On the same day that VC Joe Allegra presented at a recent VANJ luncheon, his firm, Edison Ventures (Lawrenceville, N.J.), announced it had closed a $249 million fund, its seventh. The fund is off to a strong start, investing $55 million in companies already in its portfolio. The only inititial investment made by the Edison VII fund in a N.J. company was follow-on money for PHX, a healthcare IT firm in Bedminster.

Edison Ventures funds financial and healthcare technology, interactive marketing and e-commerce, and Enterprise 2.0. It invests in companies that are well along, with between $5 million and $20 million in annual revenue and at least a 25 percent growth rate at the time of investment. Edison invests between $5 million and $10 million to accelerate a company’s growth by some 30 percent to 60 percent.

Allegra’s talk was to be about “Investor Guidance on Business Plans and Presentations,” which he began after providing extensive guidance on what kinds of companies Edison wants to evaluate.

“We’re looking for growth companies that have some unique intellectual property,” he said. “We invest in a lot of firms whose founders happen to be domain experts,” he added. The founders leave these to pursue the solution to some problem in an industry they know well. The VCs also like recurring revenue companies, like software as a service offerings. “It turns out that valuations are much higher in recurring revenue model companies,” versus the license model. “The companies going public these days are all recurring revenue models,” Allegra noted.

When Edison invests in a company, it is usually at a break-even point because it’s had to be. “Our money will probably take you negative for a while,” he said, while the company makes major investments in sales and marketing, making a transition from the “founder sales model” to the “institutional sales model.

According to Allegra, the one thing founders have to know is, “If you take venture capital, you are on the path to an exit. If you don’t take money from anyone, you can do what you want.” So the company will be sold or, in rare cases, go out for an initial public offering. Edison looks for a buyer before it invests. The firm examines the overall market for potential matches. The best possible outcome is to find a company that will say, “We have a gap in our product line that this company fills.”

Adds Allegra, “If a big company buys you, you have to be a high gross-margin business … a business it can put in the hands of its sales team and get tremendous scale out of.” When looking for a company to fund, Edison asks the question, Can we accelerate growth by 40 percent for five years, and when another company buys it, will it be able to double or triple the company’s size?

Edison looks for businesses with proprietary technology that can’t easily be duplicated by a competitor. Cool tech isn’t enough. A company has to know if its technology will be appreciated by customers. “Generally, people buy technology to solve some problem,” Allegra said. So his big question, he noted, is, Does the solution meet an urgent need, or is it just nice to have? To Allegra, one indication of an urgent need: the company has to cut projects across the board, but yours still gets funded.

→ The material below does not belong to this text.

{"formula": "gamma-CuTi-type AgTi(100) surface", "case": "5.7 Å film", "xc": "RPBE", "remark": "doubtful: it includes the strain energy of another functional's geometry", "surface formation energy [J/m^2]": 1.48}
{"formula": "Zn2Mg3O5(110) surface", "sg": "I4/mmm, no. 139", "case": "4.3 Å film", "xc": "DFT-PBE", "surface formation energy [J/m^2]": 0.74}
{"formula": "Al5In2(11-20) surface", "sg": "R-3m, no. 166", "case": "4.6 Å film", "xc": "optB88-vdW", "remark": "doubtful: it includes the strain energy of another functional's geometry", "surface formation energy [J/m^2]": 0.65}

It’s also important for companies to be both market and thought leaders in an industry. Go out there and make up terms for what you do, Allegra advised. While you may think it’s only the Gartner of the world that make up catch phrases and industry jargon, companies often do this as well, and founders can then influence their industry in this way, making  their companies more attractive to VCs. One reason VCs like market leaders, Allegra said: they have self-sustaining pipelines and don’t have to work as hard to get customers.

On the issue of business plans, Allegra said it isn’t necessary to provide a VC with an entire plan. A two- or three-page executive summary or 15 to 20 slides is all you need. The executive summary is not intended to tell the whole story but simply to whet the VC’s appetite. The first paragraph should tell “What aisle and what shelf”—where your company fits in in the market. Indicate the companies yours is comparable to. The summary should then go to the compelling proposition: what problem you solve better than everyone else.

Tech companies have a hard time remembering that “it’s not about the technology” but the problem, Allegra noted. “I find it’s easier to understand what a company is about” if it clearly identifies the problems it can solve or “if you tell a story about how someone has used your product to solve a problem.” Then indicate how much [money] you are raising and what you will do with it, he suggested.

Talk about your market positioning and identify whether the market is large enough to support several companies, Allegra advised. You must address the competition. The one thing he says drives him crazy: companies claiming they have no competition and are conservative with their numbers. Tell how you differ from your competitors—specifically, how you solve problems—and what that will mean to buyers. Also discuss your sales and distribution. “To me, this is critical,” comments Allegra. “There is a lot of lousy technology out there with great sales and marketing organizations,” and these firms are successful anyway, he implied.